# [TASK INSTRUCTIONS]
Set down exactly the lines in the records below that run from the line with "Within PET-OMAD-S (machine-learned potential), a (110)-oriented" to the line with "Within PBEsol, VNbMo2O10", inclusive, and nothing more.

# [EXERCISE DATA]
┄┄┄┄┄┄

Calculated properties

Within r2SCAN+SOC, a (010)-oriented PtSbSe surface [Pmn21] (20.7 Å thick layer) is found to have a WF of 4.4 eV.
Within rMS-RPBEl, Pb substituting for Tl (next to 3 S) in Tl3SCl [C2/m] (site fraction 1/18) is found to have a calculated widest DOS gap near the Fermi level E_F of 0.309 eV and a calculated electronic gap between occupied and empty levels of 0.000 eV.
Within PBEsol+DMFT, a (100)-oriented LaFeIrSi2 surface [I-4m2] (6.1 Å thick layer) is found to have a largest paramagnetic-state d-shell local moment at long times of 1.930 μ_B, a maximum instantaneous local moment of a d shell of 2.326 μ_B and a QP mass enhancement of 3.806.
a (100)-oriented CsTiSeS2 surface [P-1] (16.1 Å thick layer) was studied in GAM, where its ionization energy equals 4.8 eV.
a (001)-oriented alpha-TeVO4 surface [P21/c] (6.0 Å thick layer) was studied in HSE12, where its largest on-site spin moment equals 0.798 μ_B.
ordered Hf0.5Zr0.25Ti0.25Se2 [P1] was studied in r2SCAN+D3(BJ), where its unit-cell parameter a equals 3.715 Å, its b lattice parameter equals 6.429 Å and its cell parameter along the c axis equals 12.84 Å.
Fe substituting for Ru in Ru2Co [P-3m1] (site fraction 1/18) was studied in r2SCAN, where its unit-cell parameter a equals 2.647 Å, its cell parameter along the c axis equals 6.361 Å, its average distance from the impurity site to the 12 nearest atoms equals 2.642 Å and its change in cell volume per atom equals -0.388 %.
a (100)-oriented Mn5Ge surface [Cmmm] (3.7 Å thick layer) was studied in r2SCAN, where its near-Fermi-level density of states (DOS, window half-width ≈ 0.2 eV) equals 0.815 states/eV per atom, its spin polarization P close to the Fermi level equals -19.91 % and its largest on-site spin moment equals 3.476 μ_B.
Within r2SCAN, Ba2Au4In3Sb [P-4m2] is found to have a near-Fermi-level density of states (DOS, window half-width ≈ 0.4 eV) of 0.499 states/eV per atom.
Within r2SCAN, the neutral Ga self-interstitial in Y4PtGa3 [Cm] (32-atom supercell) is found to have a near-Fermi-level density of states (DOS, window half-width ≈ 0.4 eV) of 0.620 states/eV per atom.
A neutral vacancy on the Au sublattice in Sr2Pt3AuSi4 [P-4m2] (40-atom supercell) was studied in optB86b-vdW, where its near-Fermi-level density of states (DOS, window half-width ≈ 0.4 eV) equals 0.449 states/eV per atom.
Within PBEsol+DMFT, Sn substituting for vanadium in Ta5VCN5 [P3m1] (site fraction 1/4) is found to have a largest paramagnetic-state d-shell local moment at long times of 0.317 μ_B and a maximum instantaneous local moment of a d shell of 1.743 μ_B.
S substituting for N (site 3 of 5) in In3Ga2N5 [R3m] (20% S) was studied in PBEsol, where its calculated electronic gap between occupied and empty levels equals 0.000 eV.
Within PET-OMAD-S (machine-learned potential), a (110)-oriented Sc3CP surface [Cmcm] (10.0 Å thick layer) is found to have a γ_surf of 1.7 J/m².
The (100) surface of CuGa2AsTe2 [I-4m2] (10.4 Å film) was studied in HSE12s, where its electron affinity equals 4.0 eV.
Within PET-MAD-S 1.6 (machine-learned potential), Mg2PdAu3Zn10 [Cm] is found to have a polycrystalline transverse sound velocity of 1.840 km s⁻¹ and a Debye temperature Θ_D from the average sound velocity of 244.6 K.
Within HSE06, CaMg5Ag2 [Immm] is found to have a near-Fermi-level density of states (DOS, window half-width ≈ 0.2 eV) of 0.450 states/eV per atom.
A neutral Mn interstitial in MnSb2O6 [P-31m] (27-atom cell) was studied in PBEsol+SOC, where its cell spin magnetic moment equals 20 μ_B, its largest on-site spin moment equals 4.429 μ_B and its magnitude of the largest atomic orbital magnetic moment equals 0.001 μ_B.
Within r2SCAN, ordered CdSiAs0.5P1.5 [C2] is found to have an average high-frequency dielectric constant of 10.01 and a static refractive index n(0) averaged over directions of 3.164.
Within HISS+SOC, a (11-20)-oriented ordered In0.5Al0.5As0.5Sb0.5 surface [P3m1] (10.8 Å thick layer) is found to have a calculated E_g^dir of 1.714 eV.
Within PET-OMAD-S (machine-learned potential), a (100)-oriented LaPd2Ga2 surface [P4/nmm] (8.8 Å thick layer) is found to have a γ_surf of 1.0 J/m².
a (10-10)-oriented La3IrNi2Zn3 surface [P-62m] (12.3 Å thick layer) was studied in SevenNet-0 (machine-learned potential), where its γ_surf equals 0.8 J/m².
The (110) surface of La2IrPd [Fm-3m] (10.1 Å film) was studied in PBEsol, where its WF equals 2.7 eV.
a (11-20)-oriented KRuTeO6 surface [P312] (10.4 Å thick layer) was studied in HSE06 (remark: not the ground state), where its electron affinity equals 5.8 eV.
PtSn2Nb2S10 [Cm] was studied in rVV10, where its heat of formation equals -0.7 eV per atom.
Within r2SCAN, a neutral vacancy on the Zn sublattice (site 6 of 6) in Zn3S2Se [Pm] (pure-element reservoirs, 24-atom supercell) is found to have a formation enthalpy of 4.2 eV.
Within PBEsol, VNbMo2O10 [P4mm] is found to have a near-Fermi-level density of states (DOS, window half-width ≈ 0.4 eV) of 0.283 states/eV per atom, a spin polarization P close to the Fermi level of -1.82 % and a largest on-site spin moment of 0.409 μ_B.
Tl substituting for Hg in ordered Cd0.6Hg0.4S0.6Se0.4 [C2] (site fraction 1/6) was studied in PET-MAD-S 1.6 (machine-learned potential), where its substitution energy equals 0.1 eV.
SrAu2Zn2 [I4/mmm] was studied in r2SCAN, where its unit-cell parameter a equals 4.260 Å and its cell parameter along the c axis equals 11.75 Å.
P substituting for Si (site 7 of 7) in SiC [Cm] (7.14% P) was studied in HISS, where its near-Fermi-level density of states (DOS, window half-width ≈ 0.4 eV) equals 0.078 states/eV per atom.
A (100) film of AuCu2In4 (about 11 Å thick (on the ordered crystal's own axes), with Ag for the outermost In) was studied in PBEsol, where its mean nearest-neighbour distance equals 2.617 Å, its distance between the outermost atomic planes equals 9.525 Å and its distance from a substituent to the closest unsubstituted atom of the slab equals 2.577 Å.
Within r2SCAN, SrHfO3 [P4/mbm] is found to have a heat of formation of -3.7 eV per atom. In experiments on SrHfO3 (Pnma), the formation enthalpy is -3.697 eV/atom (298 K, Kubaschewski's thermochemical tables).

┄┄┄┄┄┄

# [WRITTEN ANSWER]
Within PET-OMAD-S (machine-learned potential), a (110)-oriented Sc3CP surface [Cmcm] (10.0 Å thick layer) is found to have a γ_surf of 1.7 J/m².
The (100) surface of CuGa2AsTe2 [I-4m2] (10.4 Å film) was studied in HSE12s, where its electron affinity equals 4.0 eV.
Within PET-MAD-S 1.6 (machine-learned potential), Mg2PdAu3Zn10 [Cm] is found to have a polycrystalline transverse sound velocity of 1.840 km s⁻¹ and a Debye temperature Θ_D from the average sound velocity of 244.6 K.
Within HSE06, CaMg5Ag2 [Immm] is found to have a near-Fermi-level density of states (DOS, window half-width ≈ 0.2 eV) of 0.450 states/eV per atom.
A neutral Mn interstitial in MnSb2O6 [P-31m] (27-atom cell) was studied in PBEsol+SOC, where its cell spin magnetic moment equals 20 μ_B, its largest on-site spin moment equals 4.429 μ_B and its magnitude of the largest atomic orbital magnetic moment equals 0.001 μ_B.
Within r2SCAN, ordered CdSiAs0.5P1.5 [C2] is found to have an average high-frequency dielectric constant of 10.01 and a static refractive index n(0) averaged over directions of 3.164.
Within HISS+SOC, a (11-20)-oriented ordered In0.5Al0.5As0.5Sb0.5 surface [P3m1] (10.8 Å thick layer) is found to have a calculated E_g^dir of 1.714 eV.
Within PET-OMAD-S (machine-learned potential), a (100)-oriented LaPd2Ga2 surface [P4/nmm] (8.8 Å thick layer) is found to have a γ_surf of 1.0 J/m².
a (10-10)-oriented La3IrNi2Zn3 surface [P-62m] (12.3 Å thick layer) was studied in SevenNet-0 (machine-learned potential), where its γ_surf equals 0.8 J/m².
The (110) surface of La2IrPd [Fm-3m] (10.1 Å film) was studied in PBEsol, where its WF equals 2.7 eV.
a (11-20)-oriented KRuTeO6 surface [P312] (10.4 Å thick layer) was studied in HSE06 (remark: not the ground state), where its electron affinity equals 5.8 eV.
PtSn2Nb2S10 [Cm] was studied in rVV10, where its heat of formation equals -0.7 eV per atom.
Within r2SCAN, a neutral vacancy on the Zn sublattice (site 6 of 6) in Zn3S2Se [Pm] (pure-element reservoirs, 24-atom supercell) is found to have a formation enthalpy of 4.2 eV.
Within PBEsol, VNbMo2O10 [P4mm] is found to have a near-Fermi-level density of states (DOS, window half-width ≈ 0.4 eV) of 0.283 states/eV per atom, a spin polarization P close to the Fermi level of -1.82 % and a largest on-site spin moment of 0.409 μ_B.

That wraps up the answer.